Check these three statements against the forum thread on a form not sending data via POST, found below. For each one, please answer yes or no and quote the deciding words of the thread exactly. (a) The poster's code is an include. (b) The thread has more than 6,000 views. (c) The thread lists four answers.

* [PAGE TEXT]:
★ ★ ★ ★

CODEWITHSUNDEEP
phpjqueryhtml
Polo
Polo

Reputation: 159

Form not sending data via POST

I have this code (it's an include), but the thing is that when I send the form the $_POST data is not being sent. Im checking for $_POST data like this

if(isset($_POST['ft_upload']) && $_POST['ft_upload'] == 1){
    //$usuario -> uploadFirstTime2($db);
    echo "ok";
}

and the code for the form is

<div class="ft_userImage" style="background: url(<?php echo $usuario -> getProfileImage(); ?>);"></div>


<p class="ft_step2_continue"><?=$TEXT_BUTTONS['continue'];?></p>

<form action="" method="POST" class="ft_step2_form_upload">
    <input type="hidden" name="ft_upload" value="1" />
</form>

<script>
    $("p.ft_step2_continue").click(function(){
        $(".ft_step2_form_upload").submit();
    });
</script>

Upvotes: 0

Views: 5901

Answers (4)

★ ★ ★ ★

* [RAW DATA]:

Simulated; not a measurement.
{"formula": "CsAuS2", "space_group": "P4/mbm", "property": "relaxed structure and formation energy", "method": {"name": "r²SCAN+rVV10", "program": "our DFT code"}, "notes": ["A learned potential took the relaxation's first steps, and DFT finished it. No distortion of lower symmetry was looked for, except any that an order of spins or orbitals brings, so the crystal may be unstable against one.", "The values with spin–orbit coupling rest on a further run, with no atom moved. All the others leave it out. In our tests on six compounds, our DFT code and VASP differed by 0.01 eV per atom on average in the coupling's effect on the formation energy.", "The hull is built from a list of measured and predicted phases of these elements, in the same method. Most of those were relaxed by a learned potential and then loosely by DFT, which in a few left the potential's cell as it was.", "In our tests the cohesive energies of 22 transition metals missed by 0.4 eV per atom on average, and a compound carries its elements' errors in proportion.", "The formation energy is relative to bcc Cs, fcc Au and orthorhombic S₈.", "The gap in r²SCAN+rVV10 is typically 20 to 30% too narrow, by our tests."], "values": {"formation_energy_eV_per_atom": -0.712, "energy_above_hull_meV_per_atom": 0, "cohesive_energy_eV_per_atom": 3.4, "band_gap_eV": 1.19, "gap_is_direct": false, "least_direct_gap_eV": 1.67, "density_g_per_cm3": 5.75, "volume_Å3_per_atom": 28.45, "magnetic_order": "none", "formation_energy_with_spin_orbit_eV_per_atom": -0.726, "band_gap_with_spin_orbit_eV": 1.2, "least_direct_gap_with_spin_orbit_eV": 1.68, "dimensions_of_bonding": 3, "is_polar": false, "nearest_neighbours_Å": {"Au–S": 2.37, "Cs–S": 3.57}, "neighbours": {"Cs": "8 S at 3.57 Å and 2 Cs at 3.58 Å [CsS₈ cube]", "Au": "4 S at 2.37 Å [AuS₄ square, angles 82 to 98°]", "S": "2 Au at 2.37 Å (98° apart) and 4 Cs at 3.57 Å"}, "shortest_distances_of_other_pairs_Å": {"Au–Au": 3.58, "Cs–Au": 3.99}, "lowest_mixture_of_other_formulas": [{"formula": "Cs2S5", "space_group": "P2_12_12_1", "share_of_atoms": 0.438, "formation_energy_eV_per_atom": -0.779, "structure_is_from": "the Materials Project"}, {"formula": "Cs4Au6S5", "space_group": "P31m", "share_of_atoms": 0.312, "formation_energy_eV_per_atom": -0.742, "structure_is_from": "the Materials Project"}, {"formula": "CsAu3S2", "space_group": "P-3m1", "share_of_atoms": 0.25, "formation_energy_eV_per_atom": -0.515, "structure_is_from": "the Materials Project"}], "energy_above_that_mixture_meV_per_atom": -11}, "structure": {"cell": {"a": 7.973, "c": 3.581}, "sites": [["Cs", "2a", 0, 0, 0], ["Au", "2d", 0, 0.5, 0], ["S", "4h", 0.1377, 0.6377, 0.5]], "relaxed_in": "r²SCAN+rVV10", "before_relaxation": {"source": "a calculated one, made by putting other elements into a structure from the Materials Project or the Crystallography Open Database and relaxing it with the learned potential PET-OMat", "space_group": "P4/mbm", "cell": {"a": 8.223, "c": 3.638}, "sites": [["Cs", "2a", 0, 0, 0], ["Au", "2d", 0, 0.5, 0], ["S", "4h", 0.133, 0.633, 0.5]]}}, "notes_on_the_results": {"notes": ["Through its 4 S, Au shares edges with 2 Au. That count leaves out Cs.", "Another structure of this formula, one from Alexandria in space group Cmcm, lies 48 meV per atom above the crystal.", "The relaxed crystal is itself among the listed phases, one from our own calculations.", "No moments survive from a start with parallel spins.", "The band gap is indirect, from M to a point near k = (0.5, 0.48, 0.25). The least direct gap lies at a point near k = (0.5, 0.5, 0.2). Here k is in the reciprocal axes of the conventional cell."], "on_the_method": {"known_error": "On compounds with a large volume per atom in our tests, it missed measured formation enthalpies by 0.06 eV per atom and volumes by 1.7% on average. Its competing phases and elements may have used any of our builds. Put on one zero, their energies agreed within 0.13 meV per atom in nine of ten, but about one magnetic run in fifty ended in another state."}}, "run_times": {"relaxation_and_ground_state": ["Our DFT code, r²SCAN+rVV10 single point, 3 runs (8 atoms): from 8 s (24 k-points) to 18 s (63 k-points, spin-polarised) on 4 vCPUs (Intel Xeon), summing to 41 s.", "Our DFT code, r²SCAN+rVV10 relaxation (8 atoms, 63 k-points, 5 steps): 19 s on 4 vCPUs (Intel Xeon).", "Our DFT code, r²SCAN+rVV10 single point with band energies, 3 runs (8 atoms, 63 k-points): from 9 s (bands at 20 k-points) to 16 s (bands at 49 k-points) on 4 vCPUs (Intel Xeon), summing to 39 s.", "Our DFT code, r²SCAN+rVV10+SOC single point with band energies (8 atoms, 24 k-points, bands at 13 k-points): 14 s on 16 vCPUs (Intel Xeon).", "Together these used 10 vCPU-minutes."]}}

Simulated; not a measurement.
{"formula": "Cs3In2Cl9", "space_group": "R-3c", "property": "lattice thermal conductivity", "of": {"temperature_K": 300}, "method": {"name": "the phonons' Boltzmann equation with three-phonon, four-phonon and isotope scattering, and wave-like tunnelling between branches, on forces from r²SCAN+rVV10", "program": "The DFT code, phono3py 4.13 and FourPhonon 1.3, with our own scripts for the force constants", "known_error": "In our test of r²SCAN near 300 K on 7 crystals with such strongly damped phonons, it was typically a factor of 1.4 from the measured value, and mostly too low."}, "notes": ["The conductivity is a mean over directions, for the perfect lattice as it is at 0 K, whether or not that survives to this temperature.", "The force constants were fitted to the forces in 50 randomly displaced supercells, with Born charges found by perturbation theory with r²SCAN.", "The strongest bonds set the cubic forces' share, which says little of a loosely held atom.", "The carriers' medians are weighted by the heat that each mode carries, and that of the free path needn't be the product of the other two. These medians follow whichever modes still carry the heat, so more scattering can raise them.", "Branches are counted from the lowest at each wavevector.", "The phonons' mesh has 225 wavevectors, and a listed mode's share of the heat is that of all its equivalent wavevectors together. The modes nearest Γ also stand for the longer waves that the mesh misses, so their shares, and those of the lowest frequencies, depend on the mesh.", "Tunnelling between branches is in the conductivity, and is left out of the shares of the heat and of the medians.", "An element's sites are numbered in the order in which the structure lists them.", "Wavevectors q are in the reciprocal axes of the conventional cell.", "The remaining notes are on the crystal's structure and ground state.", "The gap of a halide in r²SCAN+rVV10 is typically 25 to 35% too narrow, by our tests."], "caution": "Some of these results are doubtful; see the notes after them.", "values": {"conductivity_W_per_m_K": 0.51, "conductivity_by_axis_W_per_m_K": {"a": 0.53, "b": 0.53, "c": 0.47}, "isotopically_pure_conductivity_W_per_m_K": 0.51, "conductivity_in_100_nm_grains_W_per_m_K": 0.45, "conductivity_by_axis_within_one_100_nm_grain_W_per_m_K": {"a": 0.46, "b": 0.46, "c": 0.43}, "frequency_below_which_heat_is_carried_in_100_nm_grains_cm-1": {"50%": 28, "90%": 73}, "percent_of_heat_by_the_lowest_three_branches_in_100_nm_grains": 68, "lattice_thermal_diffusivity_mm2_per_s": 0.38, "isochoric_heat_capacity_MJ_per_m3_K": 1.34, "heat_carriers": {"median_free_path_nm": 11, "median_speed_km_per_s": 1.5, "median_lifetime_ps": 6.4, "percent_of_heat_capacity_that_carries_half_the_heat": 0.73}, "frequency_below_which_heat_is_carried_cm-1": {"50%": 25, "90%": 61}, "percent_of_heat_by_frequency_cm-1": {"0 to 20": 36, "20 to 40": 45, "40 to 60": 9, "60 to 80": 3, "80 to 100": 1, "100 to 120": 2, "over 120": 5}, "percent_of_heat_by_branch": {"1": 19, "2": 23, "3": 30, "4": 5, "5": 3, "6": 1, "7 to 84": 19}, "modes_that_carry_the_most_heat": [{"branch": 3, "at": "q = (1/5, 0, 0)", "equivalent_wavevectors": 6, "frequency_cm-1": 19, "speed_km_per_s": 3.0, "lifetime_ps": 18, "percent_of_heat": 9.3}, {"branch": 2, "at": "q = (1/5, 0, 0)", "equivalent_wavevectors": 6, "frequency_cm-1": 11, "speed_km_per_s": 1.7, "lifetime_ps": 25, "percent_of_heat": 4.5}, {"branch": 3, "at": "q = (1/5, 1/5, 1/3)", "equivalent_wavevectors": 12, "frequency_cm-1": 34, "speed_km_per_s": 2.5, "lifetime_ps": 6.2, "percent_of_heat": 3.3}, {"branch": 1, "at": "q = (1/5, 0, 0)", "equivalent_wavevectors": 6, "frequency_cm-1": 9, "speed_km_per_s": 1.4, "lifetime_ps": 27, "percent_of_heat": 3.2}, {"branch": 3, "at": "q = (1/5, 1/5, 0)", "equivalent_wavevectors": 6, "frequency_cm-1": 32, "speed_km_per_s": 2.8, "lifetime_ps": 8.8, "percent_of_heat": 3.2}, {"branch": 3, "at": "q = (0, 1/5, 1/3)", "equivalent_wavevectors": 6, "frequency_cm-1": 23, "speed_km_per_s": 2.6, "lifetime_ps": 8.9, "percent_of_heat": 3.2}, {"branch": 3, "at": "q = (1/5, 0, 1/3)", "equivalent_wavevectors": 6, "frequency_cm-1": 24, "speed_km_per_s": 2.6, "lifetime_ps": 8.3, "percent_of_heat": 3.0}, {"branch": 2, "at": "q = (0, 1/5, 1/3)", "equivalent_wavevectors": 6, "frequency_cm-1": 15, "speed_km_per_s": 1.7, "lifetime_ps": 15, "percent_of_heat": 2.2}], "heat_capacity_weighted_anharmonic_linewidth_percent_of_frequency": 5.8, "cubic_forces_at_classical_thermal_displacements_percent_of_harmonic": 24, "four_phonon_percent_of_heat_carrying_phonons_scattering": 14, "tunnelling_percent_of_conductivity": 25}, "structure": {"cell": {"a": 12.637, "c": 18.01}, "sites": [["Cs", "18e", 0.3398, 0, 0.25], ["In", "12c", 0, 0, 0.1505], ["Cl", "18e", 0.8456, 0, 0.25], ["Cl", "36f", 0.0036, 0.1733, 0.4117]], "relaxed_in": "r²SCAN+rVV10", "starting_structure": "a measured one from the Crystallography Open Database"}, "ground_state": {"method": "r²SCAN+rVV10", "program": "dft", "energy_above_hull_meV_per_atom": 0, "magnetic_order": "none"}, "notes_on_the_results": {"notes": ["The conductivity would be 13% higher without four-phonon scattering, and unchanged in the relaxation-time approximation.", "Our own correction for the longest sound waves, which phono3py's mesh samples poorly, gives 12% of the conductivity.", "The grains' walls are taken to scatter every phonon. The conductivity in grains includes 0.13 W/(m K) of tunnelling, which was calculated again with the walls' scattering added to the modes' widths. The values by axis within one grain include tunnelling.", "Tunnelling isn't calculated again for the mean values without four-phonon scattering and with one isotope of each element, but is held at 0.13 W/(m K).", "By the fitted force constants, the lowest optical mode at Γ is 38 cm⁻¹, moving the atoms mostly along c, with 39% of its kinetic energy on In, 35% on Cs and 26% on Cl (15% on Cl2 and 11% on Cl1); and the lowest mode of the waves that double the cell, at q = (1/2, 0, 1/2), is 27 cm⁻¹, moving the atoms mostly along c, with 46% of its kinetic energy on Cs, 29% on Cl (19% on Cl2) and 25% on In. Under 40 cm⁻¹ the fit can be off by tens of cm⁻¹, and can hide a weak instability. A mode can be low because its atoms are heavy, so these shares needn't show which atom is held most loosely.", "At 300 K its phonons are strongly damped. Heat then also shifts their frequencies, which is left out, and can change the value by a third or more.", "A separate calculation of its harmonic spectrum, by frozen waves, found no imaginary mode at its own wavevectors."]}, "run_times": {"this_property": ["Drawing of randomly displaced supercells: 2 s on 4 vCPUs (AMD EPYC).", "r²SCAN+rVV10 single point, 54 runs: from 8 s (84 atoms, 1 k-point) to 57 s (140 atoms, 4 k-points) on 16 vCPUs, summing to 19 min.", "r²SCAN DFPT permittivity and Born charges with their ground state (28 atoms, 3×3×3 k-mesh, further k-points of its own for the field's response): 37 s on 16 vCPUs (AMD EPYC).", "phono3py and FourPhonon, phonon Boltzmann transport with three-phonon scattering and randomly sampled four-phonon processes, after a fit of force constants to given forces (28 atoms, 225 three-phonon q-points): 6.6 min on 16 vCPUs (AMD EPYC).", "Together these used 7.1 vCPU-hours."]}}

★ ★ ★ ★

* [EXERCISE ANSWER]:
(a) Yes: "it's an include"
(b) No: "Views: 5901"
(c) Yes: "Answers (4)"